A review by bhnmt61
The Commitment: Love, Sex, Marriage, and My Family by Dan Savage

4.0

This is the third book of Savage's that I've read in as many months, and it's the one I'm most conflicted about. If I'd put the book down at any of several different points, I might have rated it five stars or three or even two.

When I was reading the first section next to my sleeping spouse, it was all I could do not to wake him up laughing. But then there was the part where, while walking through the Seattle Wedding Expo, he makes sweeping generalizations about all women wanting fairy princess weddings and how weddings are all about women and what women want. Well, it was a wedding expo. The women who want lowkey, non-princessy weddings are not going to be there. He might be interested to know that the person who nixed my desire to have a small, casual wedding was my dad.

And then there was the middle section, filled with vitriolic screed against anti-gay bigots. How can he piss me off when I completely agree with him? I wondered, but somehow he did. Savage is at his best when he's telling stories of his childhood or his family and he's poking fun at himself as much as he is the people around him. But when he starts ranting about the bigots, he somehow crosses over some line that just turns me off, even though I deeply, completely agree with him.
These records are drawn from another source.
According to DFT-HSE06, O-site vacancy in 5:1 In:Zn amorphous oxide (cation atomic ratio) (174-atom sample no. 5, Fermi level at the conduction band minimum, against ½O2) (remark: a learned potential made the glass; not checked against measurements; corrected for the glass's own relaxation) has a ΔEf of the most stable configuration among the sites, q = +2 of 1.22 eV.

According to DFT-HSE06, hydrogen interstitial in low-density a-InGaZnO₄ with a density of 5.53 g cm⁻³ (168-atom sample no. 2, Fermi level at the conduction band minimum, against ½H2) (remark: a learned potential made the glass; not checked against measurements) has a ΔEf of the most stable configuration among the sites, q = +1 of -1.02 eV and a formation energy at the most stable site in charge state -1 (hydride only at charge -1) of 0.75 eV.

According to DFT-r2SCAN, interstitial hydrogen in amorphous indium gallium oxide (In:Ga = 3:1) (180-atom sample no. 7, Fermi level at the conduction band minimum, against ½H2) (remark: a learned potential made the glass; not checked against measurements) has a ΔEf of the most stable configuration among the sites, q = +1 of -1.39 eV and a formation energy at the most stable site in charge state -1 (hydride only at charge -1) of 1.17 eV.

At the DFT-r2SCAN level, H interstitial in amorphous In-Ga-Zn-O (In:Ga:Zn = 1:1:4) (156-atom sample no. 2, Fermi level at the conduction band minimum, against ½H2) (remark: a learned potential made the glass; not checked against measurements; the trap may ionise in a larger cell; includes a lasting rearrangement of the glass) shows a minimum formation energy across sites in the -1 charge state (O–H configuration with two electrons trapped nearby) of 0.52 eV.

Calculated properties

Calculations on monoclinic Bi(SO4)F (space group C2/m, #12) with r2SCAN yield a second-order elastic constant C46 of -3.1 GPa.
With r2SCAN+rVV10, we obtain for monoclinic K2DyHoSe4 (space group P2/m, #10) a mean Bader charge on potassium atoms of 0.80 e, a mean Bader charge on dysprosium atoms of 1.90 e, a mean Bader charge on holmium atoms of 1.91 e and a mean Bader charge on selenium atoms of -1.35 e.
Calculations on monoclinic CsNiPaSe3 (space group P2_1/m, #11) with r2SCAN+rVV10 yield a μ_0M_s of 0.003 T and a P(E_F) of 65 %.
With r2SCAN, we obtain for cubic Y4ZnBi (space group F-43m, #216) a N(E_F) of 0.48 per eV per atom.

Cu$_6$ZnBi in P$\bar{6}$m2 / GGA-PBEsol / cell volume per atom 13.6 A^3/atom
Hf$_2$NbZr$_2$N$_5$ in C2/m / GGA-PBE / cell volume per atom 11.7 A^3/atom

But the beginning and the ending--where he relates in comic detail the interactions between him, Terry, and their son D.J., are genius. The scene where they are examining their rings while D.J. sleeps between them at the end had me all choked up.

So, it's a mixed bag. The one thing I can always count on from Dan, though, is that he makes me think. I value monogamy far more than he does, but thinking through his arguments against it ended up deepening and enlarging my perspective on my own long-term marriage. The Commitment is well worth reading for that alone.